The demand for natural fibre-reinforced thermoplastics for various applications is steadily increasing. It is not only growing environmental awareness that is driving companies to rethink the materials used in their production. After all, the properties of natural fibre-reinforced thermoplastics also offer numerous advantages over conventionally used materials.
The use of flax or basalt as a fibre with a thermoplastic matrix is a popular material combination. In addition to their physical properties, the advantages of natural fibres are primarily their negative CO2 balance, their recyclability, and their compatibility with conventional processes. The main area of application is primarily in the construction of trim elements in vehicle interiors, such as the parcel shelf or door trim, due to their natural, good damping properties and noise-absorbing capacity. Another advantage of natural fibers is that they do not tend to splinter in a crash, thus reducing the risk of injury.
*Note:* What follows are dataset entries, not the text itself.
Approximate values from a learned model

At the ML-r2SCAN+rVV10 with HSE06 band edges level, a D03 LaMg3 (100)/tetragonal Ba4As2O (001) stack (remark: this method failed a lab check) shows an n-type Schottky barrier of -0.13 eV.

According to ML-r2SCAN+rVV10 with HSE06 band edges, a tetragonal Nb3B2 (110)/orthorhombic SrBi2Ta2O9 (100) stack (remark: this method failed a lab check) has an n-type Schottky barrier of 0.82 eV.

At the ML-r2SCAN+rVV10 with HSE06 band edges level, a trigonal TiTe2 (0001)/monoclinic Al2O3 (100) stack (remark: this method failed a lab check) shows an n-type Schottky barrier of 3.70 eV.

According to ML-r2SCAN+rVV10 with HSE06 band edges, a rhombohedral Ni3C (11-23)/zircon-type HfSiO4 (110) stack (remark: this method failed a lab check) has an n-type Schottky barrier of 2.64 eV.

At the ML-r2SCAN+rVV10 with HSE06 band edges level, a cubic ZrRh3 (111)/orthorhombic SrCaSi (001) stack (remark: this method failed a lab check) shows an n-type Schottky barrier of 0.46 eV.

At the ML-r2SCAN+rVV10 with HSE06 band edges level, a fcc Cu (100)/cubic ScN (100) stack (remark: this method failed a lab check) shows an n-type Schottky barrier of -0.03 eV.

At the ML-r2SCAN+rVV10 with HSE06 band edges level, an orthorhombic LaRh (010)/orthorhombic RuGa2 (001) stack (remark: this method failed a lab check) shows an n-type Schottky barrier of 0.90 eV.

According to ML-r2SCAN+rVV10 with HSE06 band edges, P63/mmc Mo2GaC(10-12) on Pnma BaH2(001) (remark: this method failed a lab check) has an n-type Schottky barrier of 1.00 eV.

At the ML-r2SCAN+rVV10 with HSE06 band edges level, I4/mcm Zr2Ni(110) on P-3m1 La2O3(0001) (remark: this method failed a lab check) shows an n-type Schottky barrier of 1.19 eV.

According to ML-r2SCAN+rVV10 with HSE06 band edges, Fddd TiSi2(010) on P21/m V2O5(001) (remark: this method failed a lab check) has an n-type Schottky barrier of 0.25 eV.

According to ML-r2SCAN+rVV10 with HSE06 band edges, a hexagonal Sc5Si3 (10-10)/cubic Na2S (111) stack (remark: this method failed a lab check) has an n-type Schottky barrier of 0.10 eV.

According to ML-r2SCAN+rVV10 with HSE06 band edges, a hexagonal LaZn5 (10-10)/orthorhombic ZnSiN2 (010) stack (remark: this method failed a lab check) has an n-type Schottky barrier of 2.34 eV.

According to ML-r2SCAN+rVV10 with HSE06 band edges, a hexagonal Ta3AlC2 (0001)/cubic ZnSe (110) stack (remark: this method failed a lab check) has an n-type Schottky barrier of 0.12 eV.

According to ML-r2SCAN+rVV10 with HSE06 band edges, a cubic ScPt (110)/trigonal CaZn2P2 (10-11) stack (remark: this method failed a lab check) has an n-type Schottky barrier of 0.67 eV.

At the ML-r2SCAN+rVV10 with HSE06 band edges level, a monoclinic TaSb2 (10-1)/cubic InAs (100) stack (remark: this method failed a lab check) shows an n-type Schottky barrier of -0.09 eV.

At the ML-r2SCAN+rVV10 with HSE06 band edges level, a 1T-PtTe2 (0001)/rhombohedral LiTaO3 (11-20) stack (remark: this method failed a lab check) shows an n-type Schottky barrier of 1.47 eV.

At the ML-r2SCAN+rVV10 with HSE06 band edges level, a hexagonal WB2 (0001)/trigonal BaMg2Bi2 (0001) stack (remark: this method failed a lab check) shows an n-type Schottky barrier of 0.09 eV.

At the ML-r2SCAN+rVV10 with HSE06 band edges level, a cubic LuMg (110)/orthorhombic SrN6 (011) stack (remark: this method failed a lab check) shows an n-type Schottky barrier of 1.04 eV.

At the ML-r2SCAN+rVV10 with HSE06 band edges level, a CsCl-type TbMg (111)/trigonal MgBr2 (0001) stack, coincidence cell 2 (remark: this method failed a lab check; 4f levels left out) shows an n-type Schottky barrier of 0.15 eV.

At the ML-r2SCAN+rVV10 with HSE06 band edges level, a monoclinic CuAl (10-1)/orthorhombic MoO3 (100) stack (remark: this method failed a lab check) shows an n-type Schottky barrier of 0.21 eV.

According to ML-r2SCAN+rVV10 with HSE06 band edges, a cubic TiC (100)/cubic SrSe (100) stack (remark: this method failed a lab check) has an n-type Schottky barrier of 1.90 eV.

At the ML-r2SCAN+rVV10 with HSE06 band edges level, an α-Tl (10-10)/half-Heusler NbFeSb (110) stack (remark: this method failed a lab check) shows an n-type Schottky barrier of 0.63 eV.

At the ML-r2SCAN+rVV10 with HSE06 band edges level, a rutile-type IrO2 (100)/orthorhombic perovskite KNbO3 (010) stack (remark: this method failed a lab check) shows an n-type Schottky barrier of 0.55 eV.

According to ML-r2SCAN+rVV10 with HSE06 band edges, Pm-3m ZrIr3(110) on Immm Li2PdO2(011) (remark: this method failed a lab check) has an n-type Schottky barrier of 1.07 eV.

However, the use of natural fibre-reinforced thermoplastics is also becoming increasingly popular in the sports & leisure sector, as natural materials are becoming more and more important in society. This area of mass products therefore also offers the greatest opportunity for replacing conventional products with natural fibre-reinforced materials. A clear sustainability trend can currently be seen here. The demand for “green products” can be attributed to growing environmental awareness and is therefore not only politically in tune with the times. Whether it’s a tennis racket made of natural fibre-reinforced thermoplastics or a baseball cap with an optically visible flax content – sustainable design is currently very much in vogue, and the trend is continuing to rise.
The use of natural fibre-reinforced thermoplastics is particularly popular in the form of unidirectional (UD) tapes or long fibre-reinforced thermoplastics (LFT). BÜFA Thermoplastic Composites offers basalt fibre-based tapes in addition to flax with PLA. With these materials, the production of fibre-reinforced laminates or organosheets, is also possible. In addition, cellulose matrix fibres are available as a raw material in the range, as well as in the product area of long fibre reinforced thermoplastics (LFT) with a combination of a PLA matrix.